Baker Field is being dedicated today and this whole town's gone wild.
Ever since both the Jets and the Giants headed over the George Washington Bridge for the swamps of Jersey, Columbia football's been the only game in town.
The streets abound with anxious sports fans (I wonder how Baker Field will hold them all), and you can't find a parking space anywhere in Manhattan.
Fourteen hours before the opening kickoff, the Lions faithful have flooded the city. And they've already started queuing up.
Heading up one line, a tuxedoed Mike Keating stood in the shelter of the Baronet Theater, feigning nonchalance.
"I'm an actor from Billings, Montana," he said. A long way to come for a football game. I thought, as I asked him who would win.
"Columbia, Harvard, I don't know," he hedged. "Have they been hot this year?"
He obviously had something to hide. I gave him my fiver and stepped into the dark back room.
It wasn't long before I knew I'd found the place. The first "preview" was titled The Bostonians.
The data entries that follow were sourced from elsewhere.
Relaxed structures: Te

In pure Te, a fraction x of the Te atoms was replaced by Se. Every composition used one cell of 6 atoms, and the atoms and the lattice relaxed.

Te (C2), relaxed in PBE:
{"group": "C2", "cell": {"a": 7.829, "b": 4.521, "c": 5.954, "beta": 90.01}, "sites": [["Te", "2b", 0, 0.2681, 0.5], ["Te", "4c", 0.1341, 0.866, 0.1667]]}

Te2Se (P1), relaxed in PBE:
6
Lattice="4.3964 -0.0693 0.0389 -2.2015 3.9408 5.6672 -2.0808 -3.8065 5.6291" pbc="T T T"
Te 1.185 0.046 1.93
Se -0.513 0.978 3.778
Te -0.558 -0.96 5.627
Te 1.58 2.879 5.665
Te 1.242 0.079 7.598
Se -0.456 1.011 9.446

TeSe2 (P1), relaxed in PBE:
6
Lattice="4.4626 -0.0939 0.0577 -2.2298 3.7679 5.315 -2.0667 -3.7689 5.3735" pbc="T T T"
Se 1.078 0.016 1.828
Se -0.442 0.894 3.545
Te -0.47 -1.005 5.373
Te 1.68 2.716 5.373
Se 1.161 -0.032 7.201
Se -0.359 0.847 8.918

TeSe5 (P1), relaxed in PBE:
6
Lattice="4.5162 -0.0554 0.0268 -2.2639 3.8941 5.1776 -2.1679 -3.867 5.1934" pbc="T T T"
Se 1.001 -0.031 1.713
Se -0.476 0.87 3.394
Te -0.519 -0.992 5.216
Se 1.776 3.018 5.191
Se 1.103 0.03 6.992
Se -0.423 0.872 8.693

Se (C2), relaxed in PBE:
{"group": "C2", "cell": {"a": 7.843, "b": 4.53, "c": 5.043, "beta": 90.01}, "sites": [["Se", "2b", 0, 0.7816, 0.5], ["Se", "4c", 0.1092, 0.1092, 0.8333]]}

Relaxed structures: ScVO4

The amount of Fe in ScVO4 was varied, by putting it in place of one V atom in cells of 48 and 24 atoms. In each cell the atoms and the lattice relaxed.

Fe substituting for V in ScVO4 (I41/amd), 12.5% Fe, spin-polarized, relaxed in HSE06:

* * * * I remembered my trip to the ice cream store, sweet victory. They put on a front there, too. "Harvard, Columbia? They're both wusses. Oh. You're from Harvard? They are very intellectual schools," said Lorie, as she scooped me a peanut butter and jelly tofutti.
The challenge has electrified the entire city, and no one wants to admit it. In Ray's Pizza (the one on Third Ave.), noted French, Italian and British screenwriter Andre Bisconti scanned his New York Times.
A self-proclaimed disciple of famous coach Jean-Paul Sartre, Bisconti revealed how he went undercover in Cambridge, lecturing to "40 professors" on the topic of "Existentialism: Its Political Implications."
Peering out from under his rain-soaked fedora, Bisconti let slip the following information under piercingly intensive questioning by former Crimson President Jacob M. Schlesinger '84:
* The Cubs will win the pennant:
* The United States is 150 years behind the rest of the world:
* Harvard will beat Columbia. Bisconti explained, "I know it intensively."